So many firmwares, so little time
So, what is this mysterious “MFS” partition? There’s not a lot of information about it anywhere online, other than one forum or mailing list user mentioning the MFS partition as “ME File System”. I decided to use a comparative approach.
The fun thing when comparing ME firmware images: not only are there multiple versions (ex: 10.x vs 11.x), for each single ME version there are multiple “flavors” of it, such as “Consumer” or “Corporate”, and there are also multiple flavors for “mobile” and “desktop”.
- When I extracted and compared all the partitions of all the variants and flavors, the only difference between a mobile and a desktop image is in the MFS partition, as every other partition shares the same hash between two flavors of the same version.
- I then compared the various partitions between a configured and a non configured ME firmware, and noticed that what the Intel FIT tool does when you change the system’s configuration is to simply write that configuration inside of the MFS partition.
- This means that the MFS partition, which doesn’t contain any code modules, is used for storage of configuration files used by the ME firmware.

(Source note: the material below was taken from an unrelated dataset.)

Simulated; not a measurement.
{"formula": "Y2Ga3Al3(BO3)8", "space_group": "P1", "property": "refractive index and optical absorption", "method": {"name": "r²SCAN by independent particles, moved to HSE06's gap, without excitons, local fields, phonons or spin–orbit coupling", "program": "dft", "known_error": "In our tests on 54 crystals with direct gaps over 1.2 eV, it missed the refractive index measured below the gap by 3% on average, while Abbe numbers were about a quarter too high, and absorption near the edge was often only half the measured."}, "notes": ["The onsets share the error of HSE06's gap. In our tests on 19 crystals other than halides to which it gave over 6 eV, HSE06 missed the measured gap, mostly an edge of absorption, by 0.65 eV on average, and was usually too narrow.", "Coordinates of k are in the reciprocal axes of the conventional cell.", "The remaining notes are on the crystal's structure and ground state.", "The gap in r²SCAN is typically 20 to 30% too narrow, by our tests."], "structure": {"cell": {"a": 5.924, "b": 5.945, "c": 11.177, "alpha": 98.12, "beta": 97.99, "gamma": 104.19}, "sites": [["Y", "1a", -0.0018, -0.0009, -0.0008], ["Y", "1a", 0.4986, 0.4968, 0.499], ["Ga", "1a", 0.2219, 0.6699, 0.2254], ["Ga", "1a", 0.4483, 0.5519, 0.999], ["Ga", "1a", 0.7234, 0.1708, 0.7224], ["Al", "1a", 0.331, 0.7772, 0.7759], ["Al", "1a", 0.8307, 0.2752, 0.279], ["Al", "1a", 0.945, 0.0551, 0.499], ["B", "1a", 0.0268, 0.5854, 0.5277], ["B", "1a", 0.2493, 0.2497, 0.7476], ["B", "1a", 0.3038, 0.1929, 0.2505], ["B", "1a", 0.4159, 0.9731, 0.4731], ["B", "1a", 0.5288, 0.0815, 0.0286], ["B", "1a", 0.7516, 0.7514, 0.2531], ["B", "1a", 0.8069, 0.6966, 0.749], ["B", "1a", 0.9194, 0.4714, 0.9723], ["O", "1a", 0.0312, 0.1753, 0.6714], ["O", "1a", 0.0337, 0.7864, 0.8125], ["O", "1a", 0.1376, 0.5428, 0.0464], ["O", "1a", 0.1545, 0.3371, 0.255], ["O", "1a", 0.2095, 0.9697, 0.1833], ["O", "1a", 0.236, 0.6398, 0.6095], ["O", "1a", 0.2651, 0.1124, 0.4858], ["O", "1a", 0.3221, 0.473, 0.8188], ["O", "1a", 0.3631, 0.7601, 0.3957], ["O", "1a", 0.3827, 0.2263, 0.0154], ["O", "1a", 0.393, 0.0991, 0.7517], ["O", "1a", 0.4578, 0.8652, 0.9511], ["O", "1a", 0.5315, 0.2806, 0.3132], ["O", "1a", 0.5324, 0.68, 0.1783], ["O", "1a", 0.6401, 0.0506, 0.5421], ["O", "1a", 0.6552, 0.8387, 0.7507], ["O", "1a", 0.7146, 0.4725, 0.6826], ["O", "1a", 0.7365, 0.1366, 0.1113], ["O", "1a", 0.7748, 0.6169, 0.9838], ["O", "1a", 0.8271, 0.9737, 0.3256], ["O", "1a", 0.8654, 0.2605, 0.8935], ["O", "1a", 0.8858, 0.7353, 0.5132], ["O", "1a", 0.8919, 0.5972, 0.2538], ["O", "1a", 0.9523, 0.3633, 0.4546]], "relaxed_in": "r²SCAN", "starting_structure": "a calculated one from the Materials Project"}, "values": {"refractive_index_at_long_wavelengths": 1.74, "electronic_permittivity": 3.03, "refractive_index_at_589_nm": 1.76, "refractive_index_at_589_nm_by_polarisation": {"at 31° from c": 1.71, "at 25° from b": 1.78, "at 43° from a": 1.78}, "birefringence_at_long_wavelengths": 0.074, "birefringence_at_589_nm": 0.076, "abbe_number": 73, "onset_of_direct_absorption_at_1_per_μm_eV": 7.3, "onset_above_band_gap_eV": 0.19, "onset_of_direct_absorption_at_10_per_μm_eV": 7.95, "direct_absorption_at_589_nm_per_μm": 0, "efficiency_of_an_ideal_solar_cell_0.5_μm_thick_by_direct_absorption_percent": 0.0}, "ground_state": {"method": "r²SCAN", "program": "dft", "energy_above_hull_meV_per_atom": 5, "magnetic_order": "none"}, "notes_on_the_results": {"notes": ["Every transition is moved up by 1.26 eV, which makes the least direct gap 7.19 eV, as in HSE06. The band gap in HSE06 is 7.12 eV, and without phonons nothing is absorbed between the two.", "The transition across r²SCAN's least direct gap, at the zone-boundary point k = (0.5, 0, −0.5), is forbidden or nearly so: its Kane energy 2|p|²/m is under 0.01 eV. The first transition at that point whose mean Kane energy is 1 eV or more lies 1.75 eV higher.", "Some polarisation reaches 1 per μm at 7.28 eV, and at 7.58 eV all of them do, a spread of 0.30 eV. The first polarisation lies at 33° from b and the last at 32° from c, 89° apart.", "Up to 14 eV, the mean ε₂, smoothed, has a peak of 3.9 at 10.4 eV."]}, "run_times": {"this_property": ["HSE06 single point with band energies (40 atoms, 18 k-points, bands at 7 k-points): 48 s on 16 vCPUs (AMD EPYC).", "r²SCAN single point with independent-particle optics, 2 runs (40 atoms, 60 k-points): 48 s (1 k-point for the optics, 78 empty bands) and 15 min (109 empty bands) on 16 vCPUs (AMD EPYC).", "Together these used 4.4 vCPU-hours."]}}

This is somewhat confirmed by the fact that the MFS partition is marked as containing data.
After modifying me_cleaner to add support for the Librem, which allows us to neutralize the ME while keeping the Wifi module working, I discussed with Nicola Corna how to best integrate the feature into me_cleaner. We came to the conclusion that having a new option to allow users to select which partitions to keep would be a better method, so I sent a pull request that adds such a feature.
Unfortunately, while the wifi module was working with this change, I also had an adverse side-effect when adding the MFS partition back into the ME firmware: my machine would refuse to power off, for example, and would have trouble rebooting.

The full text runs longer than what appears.